The right to win, and the right to lose

A recent snapshot of investors undertaken by an amalgamation of regulatory bodies in Canada will do little to raise the spirits of the structured products industry. The survey was issued by the Joint Standing Committee on Retail Investor Issues (JSC) last Autumn, which is made up of the Ontario Securities Commission, the Ombudsman for Banking Services, the Investment Industry Regulatory Organisation of Canada and the Mutual Fund Dealers Association. Since spring 2008, the committee has been trying to spot potential snares for retail investors, so they decided to quiz investors themselves on product suitability.

The call went out to a number of consumer organisations – the Canada Association for the 50plus, the Shareowners Association and the Small Investor Protection Association. A mere 24 investors responded by the deadline. Even such a tiny straw poll, however, managed to find a few SP nemeses. While the majority believed that all investment products should be made available to all investors, some of the few dissenters were quick to point a finger at principal protected notes (PPNs), putting them in the same basket as special-purpose acquisition companies, and conversely, high-risk ventures.

One investor simply responded: “Principal protected notes: the industry ought to be ashamed.” Another respondent said ominously, “I had an advisor until recently. He sold a hybrid structured product to my parents… he represented it as being more similar to a fixed-income investment than it really was… I would have preferred that he inform us upfront of the fees embedded, including the amount he gets as a trailer.” Some took a more blanket approach – despite no products being specifically named in the question, the investor stated: “Absolutely, these investments should be banned.”

Hedge funds, labour-sponsored funds and deferred service charges were also subject to lengthy criticisms.

But financial market liberals remain, as evidenced by the conclusion that investors should be able to select whichever products they like. “All investment products should be available to all investors. To my mind anything short of this is a form of discrimination which I didn’t think was allowed under the Charter of Rights and Freedoms,” said one. Stirring stuff indeed.

January 5, 2009

Euphemism euphoria

When kids’ TV starts reporting on the ‘credit crunch’ with the kind of authority that would make children believe that the world’s biggest and finest financial crisis is one great calamitous cock-up, it’s time to analyse exactly what it is that we are all suffering from.

Not a New Year hangover, for sure. It is tough to analyse the parlous financial state that we are in without at least reflecting on what people think that state is. Rather than kids’ newsreaders, it seems appropriate to talk to a variety of investors, analysts and financial market experts. As Bank of New York Mellon has already hauled together a group of such commentators, it is expedient to take a look at their language to uncover the state we are in.

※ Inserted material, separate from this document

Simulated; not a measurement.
{"material": "Ti(0001) on LiTaO₃(10−10) (lithium niobate structure)", "family": "metal films on ceramics with which they would react", "design": {"metal": "Ti(0001)", "substrate": "LiTaO3(10-10)"}, "interface": "Ti(0001) on LiTaO₃(10−10) (lithium niobate structure)", "metal_structure": "hcp", "model": "A clean film on a clean face, at 0 K. It is strained to a common cell with at least six of its atoms to a layer, and never to a smaller one or a multiple of that, even where the two lattices match, so it usually meets the face at many different sites. The work of adhesion is the work to part them, or twice the metal's surface energy if that is less. The contact angle follows from it by the Young–Dupré equation.", "method": "r²SCAN+rVV10 with PAW at 450 eV, in the DFT code. The learned potential PET-MAD searched for the face's reconstruction and the film's placing, and DFT relaxed the lowest that it found, with the ceramic's lower half held and the film's outer layers rigid. There is no dipole correction. Each material's crystal and surface energy, and an insulator's band edges, were calculated once beforehand, and aren't among this design's timed runs.", "check_against_measurements": {"summary": "This method failed its check. On 45 pairs that would react, changes in the work of adhesion were 1.3 J/m² from those of liquid drops, mostly read at second hand, where 0.45 was allowed and predicting none gives 0.94. Under half of the large changes had the right sign. The drops' works were divided by 0.78, for temperature. A real drop lies on the products of its reaction, while this film lies on the unreacted crystal. The angle was not scored, and the height and any barrier are unchecked.", "properties": {}}, "known_limit": "The work to part is the strained film's, while the metal's surface energy is the unstrained one. The contact angle, the cap on the work of adhesion and any interface energy therefore mix the two, and may be biased where the strain changes the film's area by over 5%, as it does in this cell. The size of that bias wasn't calculated.", "warnings": ["A barrier below about 1 eV may be no barrier at all, since r²SCAN's Fermi level stops near its own conduction edge, which lies up to 0.8 eV below HSE06's.", "There is no Hubbard U, and no spin unless the metal is a magnet, so electrons that pass to the oxide's cations are poorly described."], "work_of_adhesion_J_per_m2": 2.68, "work_to_part_J_per_m2": 2.68, "work_to_part_before_sides_relax_J_per_m2": 5.06, "work_to_part_by_PET_MAD_J_per_m2": 2.36, "given_back_as_sides_relax_J_per_m2": {"film": 0.25, "ceramic": 2.13}, "contact_angle_degrees": 83, "metal_surface_energy_J_per_m2": 2.4, "ceramic_surface_energy_mean_of_both_faces_J_per_m2": 1.66, "first_layer_above_highest_ceramic_atom_angstrom": 1.17, "first_layer_to_nearest_ceramic_atom": {"Ti–O": {"least_angstrom": 1.91, "mean_angstrom": 2.23, "film_atoms": 10, "film_atoms_near_the_least": 9, "near_means_within_angstrom": 0.35}, "Ti–Li": {"least_angstrom": 2.71, "mean_angstrom": 3.3, "film_atoms": 10, "film_atoms_near_the_least": 5, "near_means_within_angstrom": 0.35}, "Ti–Ta": {"least_angstrom": 2.7, "mean_angstrom": 3.2, "film_atoms": 10, "film_atoms_near_the_least": 3, "near_means_within_angstrom": 0.35}}, "in_the_top_angstrom_of_a_cell_of_the_bare_face": "4 O and 2 Li", "area_angstrom2": 70.4, "film_principal_strains": [0.0087, -0.0599], "angle_as_laid_between_film_shortest_in_plane_bond_and_face_shortest_repeat_degrees": 28.3, "k_mesh": [5, 2, 1], "electron_barrier_with_HSE06_edges_eV": 0.72, "ceramic_HSE06_gap_on_its_mesh_eV": 5.48, "barrier_range_over_the_middle_atoms_eV": 0.82, "barrier_definition": "The bulk's HSE06 conduction edge, lined up on the electrostatic potential at the slab's middle atoms, less the slab's r²SCAN+rVV10 Fermi level. The range is the span of those atoms' line-ups. That span is between single sites of a thin, relaxed slab, and isn't the mean's error. In 173 test designs the innermost atoms alone moved the mean by at most about 0.25 eV.", "bulk_HSE06_and_r2SCAN_edges_seconds_on_16_CPUs": 25, "crystals": ["LiTaO₃ is indexed in R3c, with a = 5.116 Å, c = 13.763 Å, as DFT relaxed it. It started from the Crystallography Open Database's entry 2101846, which PET-MAD relaxed first."], "structure_relaxed_by_PET_MAD": {"cell_angstrom": [[-1.782, 4.795, 0.0], [-12.901, -4.795, 0.0], [0.0, 0.0, 28.583]], "elements": ["O", "O", "O", "O", "Li", "Li", "Ta", "Ta", "O", "O", "O", "O", "O", "O", "Li", "Li", "Ta", "Ta", "O", "O", "O", "O", "O", "O", "Li", "Li", "Ta", "Ta", "O", "O", "O", "O", "O", "O", "Li", "Li", "Ta", "Ta", "O", "O", "O", "O", "O", "O", "Li", "Li", "Ta", "Ta", "O", "O", "O", "O", "O", "O", "Li", "Li", "Ta", "Ta", "O", "O", "Ti", "Ti", "Ti", "Ti", "Ti", "Ti", "Ti", "Ti", "Ti", "Ti", "Ti", "Ti", "Ti", "Ti", "Ti", "Ti", "Ti", "Ti", "Ti", "Ti", "Ti", "Ti", "Ti", "Ti", "Ti", "Ti", "Ti", "Ti", "Ti", "Ti", "Ti", "Ti", "Ti", "Ti", "Ti", "Ti", "Ti", "Ti", "Ti", "Ti"], "positions_angstrom": [[-14.288, -0.324, 5.5], [-6.363, -1.895, 5.5], [-5.072, 1.772, 6.428], [-10.917, -2.257, 6.429], [-4.537, -1.643, 6.149], [-12.741, 0.679, 6.149], [-8.908, 1.935, 6.781], [-0.813, -0.092, 6.781], [-9.426, 0.166, 6.499], [-2.361, 0.91, 6.499], [-8.408, -1.944, 7.792], [-2.968, 3.173, 7.793], [-12.737, -3.861, 8.012], [-7.499, 1.798, 8.012], [-1.18, 2.362, 8.211], [-7.583, -0.162, 8.21], [-3.961, 1.321, 7.727], [-10.369, -1.19, 7.727], [-4.291, -0.567, 7.999], [-11.852, 0.025, 8.0], [-5.011, 1.967, 9.244], [-10.742, -2.364, 9.244], [-9.138, 0.026, 9.415], [-2.234, 1.204, 9.415], [-8.635, -3.21, 9.463], [-2.185, -0.812, 9.463], [-13.212, 0.546, 9.463], [-4.98, -1.851, 9.463], [-13.529, -1.327, 9.662], [-6.443, -0.639, 9.662], [-12.678, -3.681, 10.835], [-7.299, 1.696, 10.839], [-3.979, -0.787, 10.806], [-11.748, 0.451, 10.885], [-5.089, 0.821, 10.775], [-11.395, -1.499, 10.81], [-8.026, -0.194, 10.905], [-1.549, 2.073, 10.894], [-8.487, -2.064, 11.223], [-3.096, 3.268, 11.124], [-9.296, 0.446, 12.296], [-2.144, 0.755, 12.196], [-13.758, -1.681, 12.603], [-6.777, -0.469, 12.515], [-2.002, 4.682, 12.492], [-6.002, -2.231, 12.503], [-4.596, 3.652, 12.348], [-9.222, -3.408, 12.443], [-4.702, 1.667, 12.548], [-10.819, -2.205, 12.607], [-4.479, -1.252, 13.494], [-11.977, 0.128, 13.631], [-8.653, -2.625, 14.344], [-3.4, 3.671, 13.886], [-8.293, -0.409, 13.685], [-2.908, 1.8, 13.566], [-12.265, -1.819, 13.77], [-5.54, 0.437, 13.833], [-12.775, -3.467, 14.823], [-7.3, 1.184, 14.604], [-3.703, 3.509, 15.733], [-3.287, 6.498, 16.106], [-6.431, 2.893, 15.494], [-6.024, 5.659, 16.312], [-8.926, 1.701, 15.726], [-8.53, 4.7, 16.23], [-11.366, 0.501, 15.532], [-11.193, 3.379, 15.934], [-14.027, -0.243, 16.048], [-13.652, 2.599, 16.384], [-5.354, 3.941, 18.254], [-4.907, 6.914, 18.422], [-7.893, 2.96, 18.206], [-7.568, 5.948, 18.501], [-10.511, 2.142, 18.191], [-10.199, 4.986, 18.298], [-12.996, 1.007, 18.35], [-12.622, 4.046, 18.4], [-2.762, 4.992, 18.257], [-15.296, 3.023, 18.468], [-3.673, 3.478, 20.77], [-3.274, 6.355, 20.77], [-6.254, 2.519, 20.77], [-5.855, 5.396, 20.77], [-8.834, 1.56, 20.77], [-8.435, 4.437, 20.77], [-11.414, 0.601, 20.77], [-11.015, 3.478, 20.77], [-13.994, -0.358, 20.77], [-13.595, 2.519, 20.77], [-5.26, 3.798, 23.083], [-4.862, 6.675, 23.083], [-7.841, 2.839, 23.083], [-7.442, 5.716, 23.083], [-10.421, 1.88, 23.083], [-10.022, 4.757, 23.083], [-13.001, 0.921, 23.083], [-12.602, 3.798, 23.083], [-2.68, 4.757, 23.083], [-15.182, 2.839, 23.083]]}, "structure_relaxed_by_DFT": {"cell_angstrom": [[-1.782, 4.795, 0.0], [-12.901, -4.795, 0.0], [0.0, 0.0, 28.583]], "elements": ["O", "O", "O", "O", "Li", "Li", "Ta", "Ta", "O", "O", "O", "O", "O", "O", "Li", "Li", "Ta", "Ta", "O", "O", "O", "O", "O", "O", "Li", "Li", "Ta", "Ta", "O", "O", "O", "O", "O", "O", "Li", "Li", "Ta", "Ta", "O", "O", "O", "O", "O", "O", "Li", "Li", "Ta", "Ta", "O", "O", "O", "O", "O", "O", "Li", "Li", "Ta", "Ta", "O", "O", "Ti", "Ti", "Ti", "Ti", "Ti", "Ti", "Ti", "Ti", "Ti", "Ti", "Ti", "Ti", "Ti", "Ti", "Ti", "Ti", "Ti", "Ti", "Ti", "Ti", "Ti", "Ti", "Ti", "Ti", "Ti", "Ti", "Ti", "Ti", "Ti", "Ti", "Ti", "Ti", "Ti", "Ti", "Ti", "Ti", "Ti", "Ti", "Ti", "Ti"], "positions_angstrom": [[-14.288, -0.324, 5.5], [-6.363, -1.895, 5.5], [-5.072, 1.772, 6.428], [-10.917, -2.257, 6.429], [-4.537, -1.643, 6.149], [-12.741, 0.679, 6.149], [-8.908, 1.935, 6.781], [-0.813, -0.092, 6.781], [-9.426, 0.166, 6.499], [-2.361, 0.91, 6.499], [-8.408, -1.944, 7.792], [-2.968, 3.173, 7.793], [-12.737, -3.861, 8.012], [-7.499, 1.798, 8.012], [-1.18, 2.362, 8.211], [-7.583, -0.162, 8.21], [-3.961, 1.321, 7.727], [-10.369, -1.19, 7.727], [-4.291, -0.567, 7.999], [-11.852, 0.025, 8.0], [-5.011, 1.967, 9.244], [-10.742, -2.364, 9.244], [-9.138, 0.026, 9.415], [-2.234, 1.204, 9.415], [-8.635, -3.21, 9.463], [-2.185, -0.812, 9.463], [-13.212, 0.546, 9.463], [-4.98, -1.851, 9.463], [-13.529, -1.327, 9.662], [-6.443, -0.639, 9.662], [-12.672, -3.657, 10.814], [-7.313, 1.703, 10.816], [-3.97, -0.792, 10.784], [-11.75, 0.437, 10.854], [-5.118, 0.787, 10.781], [-11.505, -1.532, 10.784], [-8.025, -0.207, 10.923], [-1.589, 2.075, 10.913], [-8.468, -2.084, 11.175], [-3.104, 3.273, 11.094], [-9.285, 0.447, 12.293], [-2.129, 0.749, 12.186], [-13.752, -1.641, 12.539], [-6.744, -0.444, 12.45], [-2.04, 4.666, 12.495], [-6.032, -2.266, 12.558], [-4.616, 3.612, 12.386], [-9.221, -3.396, 12.438], [-4.714, 1.651, 12.493], [-10.81, -2.228, 12.546], [-4.51, -1.31, 13.468], [-11.917, 0.077, 13.595], [-8.667, -2.645, 14.29], [-3.356, 3.642, 13.85], [-8.223, -0.379, 13.673], [-2.967, 1.77, 13.531], [-12.276, -1.855, 13.708], [-5.497, 0.396, 13.844], [-12.778, -3.466, 14.746], [-7.287, 1.165, 14.572], [-3.698, 3.513, 15.73], [-3.324, 6.481, 16.017], [-6.387, 2.799, 15.512], [-6.026, 5.606, 16.262], [-8.946, 1.642, 15.715], [-8.564, 4.63, 16.202], [-11.376, 0.463, 15.486], [-11.191, 3.35, 15.865], [-14.045, -0.253, 15.977], [-13.681, 2.612, 16.361], [-5.374, 3.929, 18.212], [-4.922, 6.954, 18.321], [-7.917, 2.962, 18.179], [-7.618, 6.015, 18.343], [-10.56, 2.141, 18.148], [-10.217, 4.96, 18.28], [-13.002, 0.967, 18.266], [-12.634, 4.091, 18.304], [-2.805, 5.054, 18.194], [-15.368, 3.054, 18.361], [-3.708, 3.491, 20.696], [-3.309, 6.368, 20.696], [-6.288, 2.532, 20.696], [-5.889, 5.409, 20.696], [-8.868, 1.573, 20.696], [-8.469, 4.45, 20.696], [-11.448, 0.614, 20.696], [-11.049, 3.491, 20.696], [-14.028, -0.345, 20.696], [-13.629, 2.532, 20.696], [-5.295, 3.81, 23.009], [-4.896, 6.688, 23.009], [-7.875, 2.851, 23.009], [-7.476, 5.728, 23.009], [-10.455, 1.892, 23.009], [-10.056, 4.77, 23.009], [-13.035, 0.933, 23.009], [-12.636, 3.81, 23.009], [-2.714, 4.77, 23.009], [-15.216, 2.851, 23.009]]}, "notes_on_the_results": {"warnings": ["By PET-MAD's energies of known phases, these two would react, by 0.34 eV an atom. This is their contact before any new phase has grown."]}, "run_times": ["search of a film's placings with PET-MAD (100 atoms): 76 s on 16 vCPUs (Intel Xeon).", "r²SCAN+rVV10 relaxation of a slab, 6 runs (40 to 100 atoms): 28 to 525 s each on 16 vCPUs (AMD EPYC).", "r²SCAN+rVV10 levels of a slab (100 atoms): 70 s on 16 vCPUs (Intel Xeon)."]}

"r²SCAN+rVV10": [0.05, 0.05, 11.4, 11.3, 11.2], "optB88-vdW": [0.07, 0.07, 11.2, 11.1, 11.1], "RPBE": [-0.01, 0.0, 12.0, 11.8, 11.7], "log10_prefactor": 11.7}]}]}, "competing_reactions": {"fastest_steps_of_each_reactant_and_ligand": {"TiCl4*": [{"step": "TiCl4* → TiCl3* + Cl*", "values": "as above"}, {"step": "TiCl4* → TiCl4(g)", "rev-vdW-DF2": [0.77, 0.77, 8.8, 10.1, 10.9], "r²SCAN+rVV10": [0.77, 0.77, 8.9, 10.1, 11.0], "optB88-vdW": [0.79, 0.79, 8.6, 9.9, 10.8], "RPBE": [-0.67, 0.0, 13.0, 13.1, 13.1], "log10_prefactor": 16.9}, {"step": "TiCl4* + SiH3* → TiCl3* + SiH3Cl*", "note": "In DFT further bonds parted beyond its top.", "rev-vdW-DF2": [0.31, 0.4, 7.9, 8.6, 9.1], "r²SCAN+rVV10": [0.33, 0.39, 8.0, 8.7, 9.1], "optB88-vdW": [0.16, 0.43, 7.6, 8.3, 8.8], "RPBE": [-0.29, 0.3, 8.9, 9.4, 9.8], "bonds_at_the_saddle": "Ti–Cl 3.21 Å, Cl–Si 2.82 Å", "log10_prefactor": 12.1}], "Si3H8*": [{"step": "Si3H8* → SiH3SiHSiH3* + H*", "values": "as above"}, {"step": "Si3H8* → SiH3SiH2SiH2* + H*", "rev-vdW-DF2": [-0.41, 0.17, 11.2, 11.5, 11.7], "r²SCAN+rVV10": [-0.47, 0.17, 11.2, 11.5, 11.7], "optB88-vdW": [-0.34, 0.28, 10.1, 10.6, 10.9], "RPBE": [-0.32, 0.12, 11.7, 11.9, 12.1], "bonds_at_the_saddle": "Si–H 1.82 Å", "log10_prefactor": 13.0}, {"step": "Si3H8* → Si3H8(g)", "rev-vdW-DF2": [0.8, 0.8, 9.7, 11.2, 12.1], "r²SCAN+rVV10": [0.82, 0.82, 9.5, 11.0, 12.0], "optB88-vdW": [0.7, 0.7, 10.7, 12.0, 12.9], "RPBE": [-0.42, 0.0, 13.0, 13.1, 13.1], "log10_prefactor": 18.2}]}, "the_precursor_alone": {"about": "One dose and purge of the precursor on the clean face at 400 °C, in rev-vdW-DF2's simulation.", "gases_given_off_less_taken_up_per_nm2": {"TiCl3(g)": 2.5, "TiCl4(g)": -1.9, "SiCl2(g)": 0.0064}, "left_on_each_nm2": {"Si*": 5.5}, "one_of_its_routes": "1/3 TiSi2(s) + TiCl4(g) → 4/3 TiCl3(g) + 2/3 Si*", "steps": [{"step": "TiCl4(g) → TiCl4*", "values": "as above"}, {"step": "TiCl4* → TiCl3* + Cl*", "values": "as above"}, {"step": "TiCl3* → TiCl3(g)", "times": "4/3", "rev-vdW-DF2": [1.95, 1.95, -3.0, 0.4, 2.8], "r²SCAN+rVV10": [1.8, 1.8, -1.3, 1.8, 4.0], "optB88-vdW": [1.98, 1.98, -3.3, 0.2, 2.6], "RPBE": [0.89, 0.89, 8.3, 9.7, 10.7], "log10_prefactor": 17.6}, {"step": "1/2 TiSi2(s) → 1/2 Ti(s) + Si*", "times": "2/3", "reaction_energy_eV": {"rev-vdW-DF2": 1.08, "r²SCAN+rVV10": 1.14, "optB88-vdW": 1.0, "RPBE": 1.03}}, {"step": "Ti(s) → Ti*", "times": "1/3", "reaction_energy_eV": {"rev-vdW-DF2": -0.23, "r²SCAN+rVV10": -0.38, "optB88-vdW": -0.22, "RPBE": -0.28}}, {"step": "Ti* + Cl* → TiCl*", "times": "1/3", "rev-vdW-DF2": [-1.13, 0.13, 11.3, 11.5, 11.7], "r²SCAN+rVV10": [-1.09, 0.17, 10.8, 11.2, 11.4], "optB88-vdW": [-1.18, 0.11, 11.5, 11.7, 11.8], "RPBE": [-1.23, 0.16, 11.0, 11.3, 11.5], "bonds_at_the_saddle": "Ti–Cl 3.52 Å", "log10_prefactor": 12.6}, {"step": "TiCl* + Cl* → TiCl2*", "times": "1/3", "rev-vdW-DF2": [-0.16, 0.26, 9.8, 10.3, 10.6], "r²SCAN+rVV10": [-0.17, 0.32, 9.1, 9.7, 10.1], "optB88-vdW": [-0.18, 0.24, 10.0, 10.4, 10.7], "RPBE": [-0.03, 0.34, 8.9, 9.5, 10.0], "bonds_at_the_saddle": "Ti–Cl 3.36 Å", "log10_prefactor": 12.6}, {"step": "TiCl2* + Cl* → TiCl3*", "times": "1/3", "rev-vdW-DF2": [-0.05, 0.18, 10.3, 10.6, 10.9], "r²SCAN+rVV10": [-0.05, 0.21, 10.0, 10.4, 10.7], "optB88-vdW": [-0.16, 0.17, 10.5, 10.8, 11.0], "RPBE": [-0.17, 0.25, 9.6, 10.0, 10.4], "bonds_at_the_saddle": "Ti–Cl 2.62 Å", "log10_prefactor": 12.3}]}, "by_thermodynamics": {"about": "Each reactant's most favourable overall reaction by itself or with the film, whatever its rate, among the calculated solids and this network's gases, by rev-vdW-DF2's free energy at 300 °C.", "TiCl4": "none", "Si3H8": {"reaction": "Si3H8(g) → 3 Si(s) + 4 H2(g)", "electronic energy, and free energy at 200, 300 and 400 °C with each gas at 1 bar, in eV": {"rev-vdW-DF2": [-0.87, -2.29, -2.55, -2.82], "r²SCAN+rVV10": [-0.72, -2.15, -2.41, -2.68], "optB88-vdW": [-0.78, -2.2, -2.47, -2.74], "RPBE": [-0.21, -1.63, -1.89, -2.16]}, "agreement": "The functionals agree on the sign at 300 °C, where they differ by up to 0.66 eV, or 28% of its mean size."}}, "decomposition_in_the_gas": {"method": "Single points in Gaussian bases in our DFT code, on PBE0-D3(BJ) structures, for the single steps that a search with the learned potential OrbMol-v2 found likeliest. Saddles have transition-state theory's rates, and bonds that break without one a ceiling, from rejoining at every collision. The rates are for 10 Pa of the vapour in 100 Pa of N2, and are forward ones alone, so less is lost where the products rejoin. Surfaces, chains and routes of several steps aren't counted, and can be far faster. Against 5 measured rates of silanes' and aluminium alkyls' eliminations at high pressure, the rates were off by a mean factor of 18.1 in ωB97M-V, 19.8 in PBE0-D3(BJ) and 86.0 in r²SCAN-D4. As free-energy barriers, in ωB97M-V, 8 differences between them of over 0.2 eV (0.68 on average) were 29% off, and 100% had the right sign. So ωB97M-V missed our pass mark (tenfold, with differences under 50% off and 85% right in sign). No transition metal's rate was checked, nor the slowing at low pressure. These rates aren't in the simulation.", "TiCl4": {"fastest_at_400_°C": "TiCl4 → TiCl3 + Cl", "log10 of a ceiling on the calculated channels' forward rate per second at 200, 300 and 400 °C": {"ωB97M-V": [-22.1, -15.8, -11.4], "PBE0-D3(BJ)": [-23.9, -17.2, -12.6], "r²SCAN-D4": [-27.6, -20.2, -15.1], "ωB97M(2)": [-24.8, -17.9, -13.2], "CCSD(T)": [-24.4, -17.6, -13.0]}}, "Si3H8": {"fastest_at_400_°C": "Si3H8 → SiH3SiH + SiH4", "log10 of a ceiling on the calculated channels' forward rate per second at 200, 300 and 400 °C": {"ωB97M-V": [-6.4, -2.3, 0.6], "PBE0-D3(BJ)": [-8.8, -4.2, -1.2], "r²SCAN-D4": [-8.9, -4.2, -1.1], "ωB97M(2)": [-6.9, -2.7, 0.2], "CCSD(T)": [-7.0, -2.7, 0.2]}}}}, "simulated_growth": {"about": "Simulated every 25 °C. Growth is the metal's atoms a nm² in the last cycle, and counts from 0.15. It's unlimited, as in chemical vapour deposition, if it's over 30 or if a dose of the precursor by itself still deposits over a quarter as much after 200 to 1,600 s of it, on the shared steps, which lack any traps that this cycle's add. That deposit may then still be changing, by tenfold or more. What one reactant deposits otherwise is named at about that share, and etching is a net loss of the metal. Such rates assume an endless supply of gas. Self-limited growth needn't be saturated, since the cycle may clear the residues that stop a reactant by itself: in one such cycle, a tenfold dose of Al(CH3)3 gave 2 to 7 times as much Al at 300 to 500 °C. A window is where growth is self-limited, the metal's share of the deposit is within 9 at.% of the film's, the precursor doesn't go on depositing with its residues, and no foreign solid is named. One is named only if it's favoured at the end of every dose (in unlimited growth, of the precursor's), among the elements and the incomplete set of compounds, nearly all binary, that were calculated. The face also has to hold over one atom a nm² of each of its foreign elements, even if only in whole ligands, so a solid may be favoured within a window too. Of several, the one that gains most for each of its atoms is named, though another may be more stable. That test can rest on a trace of adatoms, whose chemical potential is numerically unsure by 0.3 eV or more, and which may be far too few for that solid to grow. All four functionals put every checked deposition from a halide, a carbonyl or RuO4 too far uphill, by about half of its enthalpy's mean size, so a lack of growth, or etching, may be false even where they agree.", "doubt": "Near or below the simulated amounts of Si*, DFT's layers rebuild the face or react, so their saturation is unsure, and a real face may go on reacting.", "rev-vdW-DF2": {"outcomes": {"50 to 400 °C": "no growth of TiSi2", "425 to 500 °C": "etching", "525 to 650 °C": "etching; a dose converts or removes nearly all of the main solid within reach, so the amounts may depend on that assumed depth"}, "°C": [100, 150, 200, 250, 300, 350, 400], "Ti in a cycle": [0, 0, 0.0054, 0.025, 0.018, 0, -0.075], "Si in a cycle": [0, 0, 0.011, 0.051, 0.037, 0, -0.15], "Ti from the precursor alone": [0, 0.0064, 0.016, 0, -0.015, "etches all within reach", "etches all within reach"], "at_400_°C_where_the_cycles_give_no_growth": {"left_on_each_nm2": {"Si*": 8.9}}}, "r²SCAN+rVV10": {"outcomes": {"50 to 350 °C": "no growth of TiSi2", "375 to 475 °C": "etching", "500 to 650 °C": "etching; a dose converts or removes nearly all of the main solid within reach, so the amounts may depend on that assumed depth"}, "°C": [100, 150, 200, 250, 300, 350, 400], "Ti in a cycle": [0, 0, 0, 0, 0.01, -0.063, -0.45], "Si in a cycle": [0, 0, 0, 0.0098, 0.02, -0.12, -0.91], "Ti from the precursor alone": [0, 0, 0.022, -0.023, "etches all within reach", "etches all within reach", "etches all within reach"], "at_350_°C_where_the_cycles_give_no_growth": {"left_on_each_nm2": {"Si*": 8.9}}}, "optB88-vdW": {"outcomes": {"50 to 400 °C": "no growth of TiSi2", "425 to 450 °C": "etching", "475 to 650 °C": "etching; a dose converts or removes nearly all of the main solid within reach, so the amounts may depend on that assumed depth"}, "°C": [100, 150, 200, 250, 300, 350, 400], "Ti in a cycle": [0, 0, 0, 0.02, 0.034, 0.064, -0.1], "Si in a cycle": [0, 0, 0.0099, 0.041, 0.067, 0.13, -0.2], "Ti from the precursor alone": [0, 0, 0.046, 0, -0.024, "etches all within reach", "etches all within reach"], "at_400_°C_where_the_cycles_give_no_growth": {"left_on_each_nm2": {"Si*": 8.9}, "most_limiting_step": "SiCl2* → SiCl2(g), in the dose and purge of TiCl4. Its barrier on the bare face is 1.91 eV. Made ten times faster both ways, it raises the growth a few cycles later from -0.1 to 1.1, the most of 9 tried that pile up no residue. Over the last 20 of 200 more cycles the mean growth is 1.1 with that haste, and -0.1 without."}}, "RPBE": {"outcomes": {"50 to 650 °C": "no growth of TiSi2"}, "°C": [100, 150, 200, 250, 300, 350, 400], "Ti in a cycle": [0, 0, 0, 0, 0, 0, 0], "Si in a cycle": [0, 0, 0, 0, 0, 0, 0.046], "Ti from the precursor alone": [0, 0, 0, 0, 0, 0, 0], "still_changing_in_the_last_cycle": "400 to 425 °C", "at_400_°C_where_the_cycles_give_no_growth": {"left_on_each_nm2": {"Si*": 8.8}}}, "rev-vdW-DF2, if every adsorbate crowds every other": {"50 to 650 °C": "no growth of TiSi2"}, "rev-vdW-DF2, if a metal atom can join or leave the film with one halogen, as at a kink": {"50 to 400 °C": "no growth of TiSi2", "425 to 500 °C": "etching", "525 to 650 °C": "etching; a dose converts or removes nearly all of the main solid within reach, so the amounts may depend on that assumed depth"}}, "one_simulated_cycle": {"about": "Cycle 3 of rev-vdW-DF2's simulation at 400 °C, on each nm². Only the largest amounts are given.", "doses": [{"dose": "TiCl4", "gases_given_off_less_taken_up": {"TiCl3(g)": 1.1, "TiCl4(g)": -1.0, "SiCl2(g)": 0.39}, "left_after_its_purge": {"Si*": 8.8}, "change_in_solids": {"TiSi2(s)": -0.21, "TiSi(s)": 0.089}}, {"dose": "Si3H8", "gases_given_off_less_taken_up": {"H2(g)": 0.32, "Si3H8(g)": -0.08}, "left_after_its_purge": {"Si*": 8.9}, "change_in_solids": {"TiSi2(s)": 0.14, "TiSi(s)": -0.089}}]}, "simulated_window_up_to_400_°C": {"rev-vdW-DF2": "none", "r²SCAN+rVV10": "none", "optB88-vdW": "none", "RPBE": "none", "agreement": "No functional has one.", "rev-vdW-DF2, if every adsorbate crowds every other": "none", "rev-vdW-DF2, if the steps whose tops weren't found have no barrier": "none", "rev-vdW-DF2, if a metal atom can join or leave the film with one halogen, as at a kink": "none"}}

The bank leads off with an anecdote which culminates in a prominent financial services executive announcing that his company was exiting the investment banking business because, “I have had about all the fun I can stand”.

Pile driving into the nitty gritty, we start with this little niblet, from Michael Ho, chief investment officer, Mellon Capital Management Corp, who tells us that things are not great: “Historical analysis demonstrates that turning points of stock markets typically start during recessions…”

John Truschel, chief investment officer, The Boston Company Asset Management adds more sparkle and lustre: “We believe the financial crisis is reaching a crescendo… We have reached the capitulation stage where the enormous policy responses from Washington are likely to reverse the tide.”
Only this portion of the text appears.